No, more blue than that – this instant qualification isn’t a trick; it’s a habit of mind – “a feeling mind, feeling its way to thought.”
Saturday, July 25, 2015
Elizabeth Bishop - Poetic Trickster?
Colm
Tóibín, in his absorbing On Elizabeth
Bishop (2015), calls Bishop’s habit of correcting or qualifying herself a
“trick.” He says,
The
enacting of a search for further precision and further care with terms in the
poems (and maybe in the letters too) was, in one way, a trick, a way of making
the reader believe and trust a voice, or a way of quietly asking the reader to
follow the poem’s casual and then deliberate efforts to be faithful to what it saw,
or what it knew.
I’m
not sure “trick” is the right word. It connotes insincerity. It’s too cynical.

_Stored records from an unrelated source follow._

Surrogate-model predictions:

With ML-r2SCAN meta-GGA, we obtain for Al3Cd2In2Sm (space group #47) a maximum Drude plasma frequency of 6.0 eV.

With ML-r2SCAN meta-GGA, we obtain for Ti3Bi5P4 (space group C2/m) a maximum Drude plasma frequency of 4.1 eV.

Calculations on Ti2VIn (space group Cmcm) with ML-r2SCAN meta-GGA yield a maximum Drude plasma frequency of 2.3 eV.

With ML-r²SCAN+rVV10, we obtain for P2Sn2Sr (space group #166) a maximum Drude plasma frequency of 0.9 eV.

With ML-r2SCAN meta-GGA, we obtain for CuGaAl (space group P42/mmc) a maximum Drude plasma frequency of 8.3 eV.

With ML-r²SCAN+rVV10, we obtain for BiCo2PPrZr (space group #156) a maximum Drude plasma frequency of 2.7 eV.

Calculations on Mg3V3Cu3As4 (space group C2/m) with ML-r2SCAN meta-GGA yield a maximum Drude plasma frequency of 2.0 eV.

Calculations on Ag8Ba3Ga3Li2Sc8 (space group #137) with ML-r2SCAN meta-GGA yield a maximum Drude plasma frequency of 2.6 eV.

With ML-r2SCAN meta-GGA, we obtain for Bi48Co5In4Ni15 (space group #71) a maximum Drude plasma frequency of 3.0 eV.

Calculations on Nb2Rh4Zn3 (space group #12) with ML-r2SCAN meta-GGA yield a maximum Drude plasma frequency of 4.5 eV.

Calculations on GaAuIn2 (space group P4/mmm) with ML-r2SCAN meta-GGA yield a maximum Drude plasma frequency of 9.3 eV.

Calculations on AuS5TeZn2 (space group #36) with ML-r²SCAN+rVV10 yield a maximum Drude plasma frequency of 2.6 eV.

Calculations on In2IrRh3 (space group #123) with ML-r2SCAN meta-GGA yield a maximum Drude plasma frequency of 4.6 eV.

Calculations on As2InTi (space group #156) with ML-r²SCAN+rVV10 yield a maximum Drude plasma frequency of 3.7 eV.

With ML-r2SCAN meta-GGA, we obtain for La2AgPtN2 (space group Pmmm) a maximum Drude plasma frequency of 4.7 eV.

Calculations on Fe2InPdSn2 (space group #164) with ML-r2SCAN meta-GGA yield a maximum Drude plasma frequency of 4.3 eV.

With ML-r2SCAN meta-GGA, we obtain for Ag4InMg4 (space group #139) a maximum Drude plasma frequency of 7.2 eV.

With ML-r2SCAN meta-GGA, we obtain for Bi4PS3Y8 (space group #63) a maximum Drude plasma frequency of 3.1 eV.

With ML-r2SCAN meta-GGA, we obtain for AuCCaY2 (space group #123) a maximum Drude plasma frequency of 3.2 eV.

With ML-r2SCAN meta-GGA, we obtain for Er2Sn3Zn2 (space group #63) a maximum Drude plasma frequency of 3.1 eV.

Calculations on Ca2InZn2 (space group #65) with ML-r2SCAN meta-GGA yield a maximum Drude plasma frequency of 6.6 eV.

With ML-r2SCAN meta-GGA, we obtain for ordered Zr0.5Ti0.5MoAs2 (space group #164) a maximum Drude plasma frequency of 2.9 eV.

Calculations on CrCuSb2 (space group #164) with ML-r2SCAN meta-GGA yield a maximum Drude plasma frequency of 4.9 eV.

Calculations on B9PtY2 (space group #123) with ML-r2SCAN meta-GGA yield a maximum Drude plasma frequency of 3.6 eV.

Calculations on AgAl4BaIn2 (space group #111) with ML-r2SCAN meta-GGA yield a maximum Drude plasma frequency of 5.0 eV.

With ML-r2SCAN meta-GGA, we obtain for Nb16Mo3As12Ru (space group I4/mcm) a maximum Drude plasma frequency of 2.9 eV.

Calculations on CeCo12Cu3Ni6Sc2 (space group #160) with ML-r2SCAN meta-GGA yield a maximum Drude plasma frequency of 3.2 eV.

Calculations on Cr5CuPt6 (space group Immm) with ML-r2SCAN meta-GGA yield a maximum Drude plasma frequency of 3.3 eV.

Calculations on Hf3Ir4Mg (space group #166) with ML-r2SCAN meta-GGA yield a maximum Drude plasma frequency of 4.9 eV.

With ML-r2SCAN meta-GGA, we obtain for AuCuPt14 (space group #38) a maximum Drude plasma frequency of 5.7 eV.

With ML-r2SCAN meta-GGA, we obtain for AlPdSc4 (space group #12) a maximum Drude plasma frequency of 3.5 eV.

Calculations on Cu3OPd3S2 (space group #12) with ML-r²SCAN+rVV10 yield a maximum Drude plasma frequency of 3.3 eV.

When Bishop, in her great “Santarém” (The
New Yorker, February 20, 1978), says, “In front of the church, the
Cathedral, rather,” is she trying to trick us into trusting her voice, or is she simply
trying to be as accurate as possible? Tóibín further says,
The
trick established limits, exalted precision, made the bringing of things down
to themselves into a sort of conspiracy with the reader. But she also worried
about anything that might be overlooked (“no detail too small”), or not noticed
properly, or exaggerated, or let too loose into grand feelings, which were not
fully to be trusted.
I
agree with the “no detail too small” part of this observation. Bishop was a
meticulous observer; she relished visual accuracy. Seamus Heaney, in his “Counting
to a Hundred: On Elizabeth Bishop” (The
Redress of Poetry, 1995), refers to her “obsessive attention to detail.”
But
Tóibín has spurred my thinking. Why enact the qualification? Why not, in
“Santarém,” for instance, just delete “church” and insert “Cathedral”? Why show
both the first word choice and the more accurate second one? I think this is
attributable to another element of Bishop’s style – her Hopkinsian aim to
portray, in her words, “not a thought, but a mind thinking” (quoted in James
Fenton’s “The Many Arts of Elizabeth Bishop,” The Strength of Poetry, 2001). As Fenton says, she shows “the
feeling mind, feeling its way to thought.” One way she does this is by showing
her hesitations, corrections, and qualifications. For example:
Oil
has seeped into
the
margins of the ditch of standing water
and
flashes or looks upward brokenly,
like
bits of mirror – no, more blue than that:
like
tatters of the Morpho butterfly.
[from
“Under the Window: Ouro Prêto,” The New
Yorker, December 24, 1966]
No, more blue than that – this instant qualification isn’t a trick; it’s a habit of mind – “a feeling mind, feeling its way to thought.”